Possible application: DVD navigation, flash,...

Requirements
------------

- capture mouse clicks, mouse position, movement occuring on
  a video display plugin
- transport these events to the interested plugins
- allow for automation (ie, the technique should work without
  a video plugin too)
- the core doesn't care

Capturing events
----------------

- the videosink element captures mouse events
  - event is encapsulated into a generic data structure
    describing the event (need to define a caps?)
  - event is signalled to the app?.
  - event is sent upstream?

  * videosink has to add something to the main_loop to
    be able to grab events
  * thread issues?
  * does the app need to know about the events?
  
- app captures mouse events
  - no idea if that's possible 
  - app sends events upstream

Sending events to plugins
-------------------------

- are sent upstream using the event methods
  * more generic
  * less app control

- are sent to the appropriate plugin by the app
  * app needs to know what plugins are interested,
    less generic.
  * more app control

automation will always work, the app can construct navigation
events and insert them into the pipeline.

What about flushing to minimize latency?


Defining an event
-----------------

some ideas:

GST_CAPS_NEW (
   "videosink_event",
   "application/x-gst-navigation"
     "type", "click",
     "x_pos", 30,
     "y_pos", 40
   )
     
GST_CAPS_NEW (
   "videosink_event",
   "application/x-gst-navigation"
     "type", "move",
     "x_pos", 30,
     "y_pos", 40
   )
     
...

do we need a library for this?

do we use custom events and use the mime type to detect the 
type? do we creat a GST_EVENT_NAVIGATION?
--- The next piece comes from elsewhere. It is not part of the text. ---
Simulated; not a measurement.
{"material": "amorphous SiO₂/largely crystalline HfO₂ with an oxide layer of 75% Te and 25% Sr", "family": "dipole layers between amorphous silica and largely crystalline hafnia", "design": {"dopant": "Sr", "codopant": "Te", "share": 75}, "added_cations_1e14_per_cm2": {"Sr": 1.81, "Te": 5.44}, "method": "Learned potentials made this structure. NEP89 quenched the two films, and PET-MAD relaxed them, and then, with every mass set to 25 u, melted the middle of the stack at 5000 K, held it at 3200 K for 4.5 ps, cooled it to 1400 K in 9 ps and then to 100 K, and relaxed it. r²SCAN at 500 eV (PAW, Γ point, dipole correction) then relaxed it for up to 12 steps, towards 0.12 eV/Å. Atoms tagged 0 stayed where the potentials put them, and those tagged 2 moved as one body. The undoped stacks' and crystalline oxides' values were calculated beforehand in the DFT code, with the same PAW files. A threshold shift is the vacuum step of a blank, which is the same stack with a layer of HfO₂, less this stack's.", "check_against_measurements": "This method missed its check: for six elements, differences between mean shifts were 0.32 V off, where 0.25 was allowed and predicting no change gives 0.44. That supports a large change's direction, and not its size. The other quantities are unchecked. Measured with Sr alone, in other stacks: the most negative of five caps of unknown dose (Kirsch et al., Applied Physics Letters, 2008), whose shifts were 0.25 to 0.6 V in size (Sivasubramani et al., VLSI Symposium 2007). No measured shift was compared for Te.", "limits": "There is no silicon channel, gate metal or fixed charge, and the layer was put at the interface by hand. The potentials have no explicit long-range electrostatics. PET-MAD's energies favour large dipoles more than r²SCAN's do, so it probably exaggerates differences between layers. The slab's free faces can set its gap. The melt's height is fixed by an assumed volume for each oxide, which the added thickness mostly repeats.", "note": "This is one small glass. Its step scatters from glass to glass by 0.6 to 1.2 V, depending on the layer, so only the mean of many is a prediction. A state's shares are as the DFT code divides it among the atoms, and another division would give other shares.", "zero_of_the_shifts": "The blank only adds HfO₂ to HfO₂, which should shift nothing, yet its vacuum step lies 0.26 ± 0.05 V from that of the stack with no layer, for an unknown cause. So the zero of these shifts is unsure by about that much, and those from the blank were mostly more negative than the measured ones.", "threshold_shift_of_all_cells_V": {"mean": -0.873, "standard_error": 0.079, "cells": 127, "mean_from_the_stack_with_no_layer": -0.61}, "r2SCAN": {"vacuum_step_hafnia_less_silica_eV": -0.111, "slab_gap_eV": 3.574, "highest_filled_state_shares": {"O": 0.78, "Si": 0.0, "Hf": 0.03, "Te": 0.18, "Sr": 0.0}, "lowest_empty_state_shares": {"O": 0.45, "Si": 0.01, "Hf": 0.03, "Te": 0.5, "Sr": 0.0}, "threshold_shift_V": -1.533, "largest_force_left_eV_per_angstrom": 1.333, "dopants": {"Sr": {"effective_coordination_number": 6.1, "oxygen_bond_angstrom": 2.531, "share_of_its_oxygens_on_Si": 0.0, "share_of_its_oxygens_on_Hf": 0.64}, "Te": {"effective_coordination_number": 2.97, "oxygen_bond_angstrom": 1.898, "share_of_its_oxygens_on_Si": 0.12, "share_of_its_oxygens_on_Hf": 0.53}}, "Si_O_Si_bridges": 47, "oxygens_on_one_Si": 2, "O_O_bonds": 0}, "structure_from_the_learned_potentials": {"cell_angstrom": [10.5, 10.5, 30.0], "elements": "O O O O O O Si Si Si O O O Si O Si Si Si Si O O O O O Si O O O Si O O Si O O O Si O O O Si O O Si O O O O O Si Si O Si O O O O O Si O O Si O Si O Si Si Si O O Si O O O O Hf Hf O Hf Hf O O Hf O O O Hf O O O O O O O Hf O Hf O O O O O Hf Hf O O O Hf Hf Hf O Hf O Hf O O O Hf O Hf O O O O O Hf O O O O O Hf O O Hf O Hf O O O Hf O O Hf Hf O Te O O O O O Te O Te Te Te O O O Sr Sr O O O O Te O", "tags": "1100110000001101000110000111010110110110110000010000101110000101010101111222211212222121212221212122212221121111211212122121111222121111111122121111111111111111111111", "positions_angstrom": [[0.935, 5.088, 12.05], [3.104, 5.551, 10.659], [2.245, 6.961, 5.996], [9.739, 0.756, 5.21], [0.913, 1.093, 11.194], [7.333, 10.198, 9.988], [4.377, 3.445, 6.778], [8.325, 4.834, 6.558], [2.793, 5.748, 6.925], [3.972, 4.904, 6.146], [1.731, 2.239, 8.848], [9.006, 8.667, 5.538], [4.964, 0.447, 12.031], [3.85, 9.863, 12.53], [6.05, 4.673, 8.786], [7.818, 0.347, 11.407], [5.438, 9.182, 6.614], [8.047, 7.608, 6.335], [8.058, 1.578, 6.981], [6.198, 3.863, 12.328], [3.707, 7.989, 10.534], [2.16, 9.079, 7.747], [0.265, 2.458, 6.786], [9.608, 6.411, 8.569], [4.755, 3.789, 8.338], [7.035, 3.961, 9.866], [9.814, 7.632, 15.771], [0.36, 10.092, 11.25], [3.973, 8.956, 5.939], [8.729, 4.406, 11.931], [6.451, 1.424, 6.858], [7.932, 1.968, 11.348], [3.624, 4.418, 12.966], [10.213, 9.863, 7.417], [10.092, 4.772, 11.127], [10.463, 3.442, 10.273], [1.187, 9.284, 5.34], [5.479, 6.035, 9.531], [4.896, 3.356, 13.165], [9.506, 5.06, 7.671], [9.673, 6.0, 10.141], [2.503, 4.591, 11.782], [5.422, 9.258, 8.257], [1.712, 4.614, 7.397], [3.032, 2.526, 6.664], [6.487, 8.022, 6.208], [5.645, 2.652, 6.146], [3.937, 6.555, 9.725], [9.346, 2.083, 6.12], [3.34, 6.514, 8.237], [2.411, 8.58, 6.211], [6.914, 4.845, 7.405], [6.522, 0.089, 12.402], [8.411, 7.38, 7.944], [0.297, 9.519, 9.78], [9.289, 10.17, 11.772], [1.228, 2.43, 10.35], [0.404, 7.352, 8.34], [8.251, 6.157, 5.621], [1.647, 2.975, 7.419], [6.047, 0.08, 6.055], [3.048, 8.57, 11.918], [5.942, 1.275, 8.391], [7.46, 3.53, 11.372], [10.173, 9.781, 5.796], [5.88, 10.441, 9.27], [8.738, 3.546, 5.637], [4.811, 0.289, 10.425], [0.667, 8.96, 8.361], [5.127, 8.729, 14.724], [5.238, 3.401, 14.728], [2.407, 3.104, 11.195], [3.802, 6.502, 18.586], [2.039, 4.385, 23.258], [9.036, 4.379, 23.264], [0.287, 0.244, 22.966], [0.292, 6.969, 24.359], [7.253, 7.942, 20.697], [5.429, 6.794, 20.83], [7.29, 5.494, 22.979], [6.72, 9.929, 15.628], [7.29, 0.245, 22.973], [5.542, 5.825, 24.79], [0.272, 2.966, 22.775], [3.788, 1.716, 24.359], [1.725, 1.349, 16.488], [2.037, 0.576, 24.776], [7.313, 1.281, 19.1], [5.536, 3.013, 24.743], [8.079, 9.35, 14.204], [2.047, 8.269, 24.722], [3.806, 8.218, 22.771], [0.283, 1.717, 24.358], [8.631, 9.97, 17.025], [3.797, 6.971, 24.358], [7.239, 1.496, 15.671], [9.043, 8.266, 24.736], [7.264, 4.044, 19.142], [2.043, 5.829, 24.782], [2.031, 3.015, 24.725], [5.542, 9.63, 23.254], [8.972, 0.068, 19.369], [9.039, 0.571, 24.784], [3.792, 0.245, 22.964], [5.547, 8.267, 24.734], [7.308, 2.656, 20.66], [5.618, 0.149, 19.391], [5.542, 4.38, 23.267], [0.031, 3.984, 19.169], [3.782, 2.571, 20.603], [2.048, 9.232, 21.087], [5.582, 5.252, 19.541], [5.534, 0.57, 24.782], [8.994, 9.384, 21.117], [1.894, 4.134, 21.041], [7.286, 1.717, 24.366], [5.652, 4.111, 21.164], [9.038, 9.63, 23.257], [5.583, 9.358, 21.121], [9.045, 5.823, 24.788], [3.796, 2.966, 22.778], [0.209, 6.429, 19.073], [3.794, 5.493, 22.974], [1.905, 5.138, 19.267], [4.055, 1.346, 19.021], [3.857, 4.151, 19.325], [5.672, 10.48, 17.287], [9.03, 3.014, 24.742], [7.284, 2.964, 22.781], [2.041, 9.635, 23.251], [4.889, 0.7, 14.976], [0.289, 5.491, 22.973], [3.712, 7.972, 20.726], [1.992, 1.607, 20.67], [0.31, 2.632, 20.681], [9.107, 1.531, 20.844], [5.588, 1.578, 20.965], [7.359, 9.194, 19.145], [0.327, 7.958, 20.592], [9.036, 6.848, 20.956], [0.286, 8.216, 22.773], [7.295, 6.971, 24.365], [8.98, 5.358, 19.604], [7.296, 8.215, 22.776], [0.538, 2.65, 17.113], [4.0, 6.404, 15.716], [0.37, 9.847, 14.258], [2.66, 8.695, 16.843], [4.13, 9.058, 19.059], [1.488, 9.068, 11.891], [5.503, 2.02, 16.179], [4.516, 1.906, 12.536], [4.271, 7.933, 17.348], [9.708, 8.455, 14.03], [8.672, 8.093, 17.321], [8.966, 4.11, 21.175], [7.268, 6.506, 19.115], [10.495, 9.194, 19.048], [2.626, 10.216, 14.945], [2.075, 10.491, 18.695], [7.063, 7.961, 16.356], [2.126, 6.755, 20.612], [0.051, 1.499, 18.666], [1.9, 3.889, 17.525], [4.807, 6.973, 14.16], [3.177, 7.464, 13.13]]}, "structure_after_r2SCAN": {"cell_angstrom": [10.5, 10.5, 30.0], "elements": "O O O O O O Si Si Si O O O Si O Si Si Si Si O O O O O Si O O O Si O O Si O O O Si O O O Si O O Si O O O O O Si Si O Si O O O O O Si O O Si O Si O Si Si Si O O Si O O O O Hf Hf O Hf Hf O O Hf O O O Hf O O O O O O O Hf O Hf O O O O O Hf Hf O O O Hf Hf Hf O Hf O Hf O O O Hf O Hf O O O O O Hf O O O O O Hf O O Hf O Hf O O O Hf O O Hf Hf O Te O O O O O Te O Te Te Te O O O Sr Sr O O O O Te O", "tags": "1100110000001101000110000111010110110110110000010000101110000101010101111222211212222121212221212122212221121111211212122121111222121111111122121111111111111111111111", "positions_angstrom": [[0.92, 5.039, 12.012], [3.122, 5.347, 10.586], [2.245, 6.961, 5.996], [9.739, 0.756, 5.21], [0.751, 1.038, 11.098], [7.353, 10.182, 9.949], [4.377, 3.445, 6.778], [8.325, 4.834, 6.558], [2.793, 5.748, 6.925], [3.972, 4.904, 6.146], [1.731, 2.239, 8.848], [9.006, 8.667, 5.538], [4.986, 0.259, 12.063], [3.997, 9.595, 12.556], [6.05, 4.673, 8.786], [7.818, 0.29, 11.395], [5.438, 9.182, 6.614], [8.047, 7.608, 6.335], [8.058, 1.578, 6.981], [6.178, 3.695, 12.394], [3.541, 7.857, 10.598], [2.16, 9.079, 7.747], [0.265, 2.458, 6.786], [9.608, 6.411, 8.569], [4.755, 3.789, 8.338], [6.996, 3.941, 9.89], [8.858, 7.393, 16.457], [0.303, 10.012, 11.283], [3.973, 8.956, 5.939], [8.704, 4.358, 11.923], [6.451, 1.424, 6.858], [7.916, 1.913, 11.331], [3.611, 4.278, 12.941], [10.213, 9.863, 7.417], [10.066, 4.739, 11.109], [10.421, 3.428, 10.22], [1.187, 9.284, 5.34], [5.463, 6.03, 9.529], [4.832, 3.189, 13.173], [9.506, 5.06, 7.671], [9.642, 5.981, 10.134], [2.48, 4.491, 11.775], [5.422, 9.258, 8.257], [1.712, 4.614, 7.397], [3.032, 2.526, 6.664], [6.487, 8.022, 6.208], [5.645, 2.652, 6.146], [3.891, 6.483, 9.752], [9.346, 2.083, 6.12], [3.34, 6.514, 8.237], [2.411, 8.58, 6.211], [6.914, 4.845, 7.405], [6.565, -0.045, 12.393], [8.411, 7.38, 7.944], [0.283, 9.381, 9.826], [9.242, 10.086, 11.826], [1.159, 2.382, 10.336], [0.404, 7.352, 8.34], [8.251, 6.157, 5.621], [1.647, 2.975, 7.419], [6.047, 0.08, 6.055], [2.969, 8.455, 12.036], [5.942, 1.275, 8.391], [7.434, 3.469, 11.386], [10.173, 9.781, 5.796], [5.886, 10.434, 9.272], [8.738, 3.546, 5.637], [4.829, 0.24, 10.446], [0.667, 8.96, 8.361], [4.172, 8.669, 15.233], [5.092, 3.212, 14.771], [2.315, 2.98, 11.261], [2.805, 5.194, 18.671], [0.42, 3.192, 23.98], [7.417, 3.186, 23.986], [-1.332, -0.95, 23.688], [-1.327, 5.775, 25.081], [5.66, 6.788, 21.382], [3.796, 5.644, 21.455], [5.671, 4.301, 23.701], [5.587, 9.499, 16.57], [5.671, -0.948, 23.695], [3.922, 4.632, 25.512], [-1.348, 1.772, 23.497], [2.169, 0.522, 25.081], [0.084, 0.16, 17.344], [0.418, -0.618, 25.498], [5.759, 0.173, 19.838], [3.917, 1.82, 25.466], [7.246, 9.42, 15.09], [0.428, 7.075, 25.444], [2.187, 7.024, 23.493], [-1.336, 0.524, 25.08], [7.215, 9.139, 17.954], [2.178, 5.777, 25.081], [5.929, 1.041, 16.44], [7.424, 7.073, 25.458], [5.648, 2.904, 19.828], [0.424, 4.636, 25.504], [0.412, 1.822, 25.447], [3.923, 8.437, 23.977], [7.379, -1.049, 20.18], [7.42, -0.623, 25.506], [2.173, -0.948, 23.686], [3.928, 7.074, 25.456], [5.688, 1.531, 21.393], [4.058, -0.961, 20.048], [3.923, 3.186, 23.989], [-1.625, 2.742, 19.823], [2.224, 1.424, 21.305], [0.41, 8.029, 21.773], [3.978, 4.138, 20.147], [3.915, -0.623, 25.504], [7.468, 8.177, 21.826], [0.164, 3.045, 21.759], [5.667, 0.523, 25.088], [4.016, 2.939, 21.836], [7.419, 8.436, 23.979], [3.963, 8.206, 21.825], [7.426, 4.63, 25.51], [2.177, 1.773, 23.5], [-1.443, 5.229, 19.799], [2.175, 4.299, 23.696], [0.249, 3.901, 19.939], [2.45, 0.181, 19.721], [2.196, 3.052, 20.055], [4.204, 9.445, 17.915], [7.411, 1.82, 25.464], [5.665, 1.77, 23.503], [0.421, 8.441, 23.973], [3.34, 0.928, 15.537], [-1.33, 4.298, 23.695], [2.181, 6.929, 21.459], [0.422, 0.489, 21.41], [-1.301, 1.45, 21.429], [7.483, 0.368, 21.653], [3.997, 0.4, 21.665], [5.774, 8.094, 19.883], [-1.279, 6.76, 21.268], [7.434, 5.668, 21.694], [-1.333, 7.023, 23.495], [5.676, 5.777, 25.088], [7.345, 4.196, 20.329], [5.677, 7.022, 23.498], [-1.109, 1.454, 17.931], [3.374, 5.988, 15.699], [-0.436, 9.267, 14.652], [1.557, 7.595, 17.332], [2.679, 7.823, 19.68], [1.456, 9.134, 12.049], [4.419, 2.181, 16.321], [4.53, 1.685, 12.658], [3.179, 6.927, 17.913], [8.606, 8.244, 14.689], [7.483, 7.242, 17.8], [7.353, 2.937, 21.887], [5.721, 5.389, 19.82], [8.834, 7.946, 19.664], [1.656, 9.548, 15.853], [0.523, 9.253, 19.37], [6.036, 7.342, 16.538], [0.738, 5.669, 20.872], [-1.508, 0.276, 19.499], [0.246, 2.747, 18.172], [4.394, 6.937, 14.548], [2.98, 7.284, 13.168]]}, "run_times": ["melt and quench of 2 cells with the learned potential PET-MAD, 64 runs (166 atoms): 2,461 to 4,590 s each on 4 vCPUs (AMD EPYC, Intel Xeon).", "r²SCAN relaxation, 128 runs (166 atoms): 135 to 1,340 s each on 16 vCPUs (AMD EPYC, Intel Xeon).", "HSE06 single point, 3 runs (166 atoms): 553 to 999 s each on 16 vCPUs (AMD EPYC, Intel Xeon)."]}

can we encapsulate all events into a GstCaps? I would think so

Random thoughts
---------------

- we're basically defining an event model, I don't think there is
  anything wrong with that.
- how is our coordinate system going to work? do
  we use normalized values, 0-1000000 (or floats)
  or real pixel values? real pixel values require scalers to adjust
  the values (I don't think I like that)